Within three years of that speech, the country was at war with itself. Bush observed that much had changed among New Jersey Democrats.  Bush wrote:

“But 1864 made up for all previous lack of unity. The greatest enthusiasm prevailed. The pole was a beauty. The banner was finely decorated with the names of McClellan and Pendleton.”

Bush refers to New Jersey native, George McClellan, the Democrats’ candidate for President and future governor of New Jersey. Nationally, the Democratic party was divided over the war. McClellan was nominated as a compromise candidate, since he strongly supported the war, while the Democratic platform called for a halt to the fighting and a negotiated settlement with the Confederacy. McClellan did his best to take advantage of the mood of defeatism in the north, and seemed likely to win, until Sherman’s successful march through Georgia.

Given that this pole raising Bush wrote about took place so close to Delaware Township, and, according to Bush, attracted men from far and wide, I think it is safe to say that the opinions of the people Bush describes could be attributed to Delaware Twp. residents. As Bush put it:

“In truth most of the men from a considerable distance around were there, anxious to show their colors and to protest against the “usurpations” of Old Abe and the Republican party.”

The “usurpations” of Old Abe were probably the suspension of the writ of habeas corpus, imprisonment of Confederate sympathizers without trial, and the Emancipation Proclamation of 1862.

This pole-raising business was not only confined to Democrats; it was confined to male Democrats.

“Women were by no means so plentiful. They were not thought to count for much in politics, of course, and rarely appeared to take much interest. The men of that day all knew that women were not fit to vote because they did not know enough about government. Like all men wise in their own esteem, they did not stop to consider whether they themselves knew enough or not. Things are very different now, except that the evidence of self-examination is not much more noticeable to-day than in that long ago. . . .”

Bush does not tell us any more about the pole-raising of 1864, other than a short reflection on his own feelings about the Civil War:

“Of course I felt that those present must be right about the contest, though I can recall consciousness of only one deeply-rooted article of faith that seemed to bind me to theirs: I hated the thought and even the name of war. I feel no shame in confessing that there has been no change in that matter to this day.”

Bush suggests that these Hunterdon men, and most of New Jersey, blamed Lincoln for the war and hoped that McClellan would end it. They were mistaken, of course, but it helps us to understand from such a great distance in time why there was such opposition to a man we now venerate.
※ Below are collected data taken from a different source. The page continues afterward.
| compound | symmetry | system | functional | remark | result |
|---|---|---|---|---|---|
| hexagonal GaS (gallium(II) sulfide) | P6_3/mmc | S vacancy | ML-HSE06 hybrid DFT | further charges may be stable | acceptor level (0/1−) above Ev 1.77 eV |
| rhombohedral Ba2AsCl | R-3m | neutral Cl vacancy, at the Cl-rich extreme | ML-r2SCAN+rVV10 | - | formation enthalpy 4.77 eV |
| CsLuGeS3 | P21/m | - | ML-r2SCAN meta-GGA | - | predicted VBM–CBM gap 1.29 eV |
| I4/mmm Hf3Te2(001) on P21 HfZrO4(102) [ferroelectric hafnia (210)] | - | - | ML-r2SCAN+rVV10 with HSE06 band edges | this method failed a lab check | n-SBH 2.89 eV |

It should also be said that following Lincoln’s assassination, attitudes about Lincoln changed dramatically. This was published in the Hunterdon Gazette on May 10, 1865:

“A little over four years ago Abraham Lincoln, then a comparatively untried man, left his quiet home in the little town of Springfield, Illinois, to assume the high and responsible duties of President of this republic, the most exalted and honorable of all worldly positions. On Wednesday last all that is mortal of Abraham Lincoln returned to that same quiet little town.—But in those four years what mighty events in the history of the republic and of the world have occurred, how wonderfully have been the developments in the character of the then improved man. . . . Upon the face and heart of [the] nation has been ineffaceably stamped the character and genius of that then comparatively obscure man, whom in all its ages to come, it will recognize as its savior. Honors such as the people of the United States have never before paid to the remains of a distinguished citizen they have shown to the dead body of Abraham Lincoln as well because they loved the man himself as that in the assassin shot which terminated his life they recognized the blow struck at each and all of themselves.”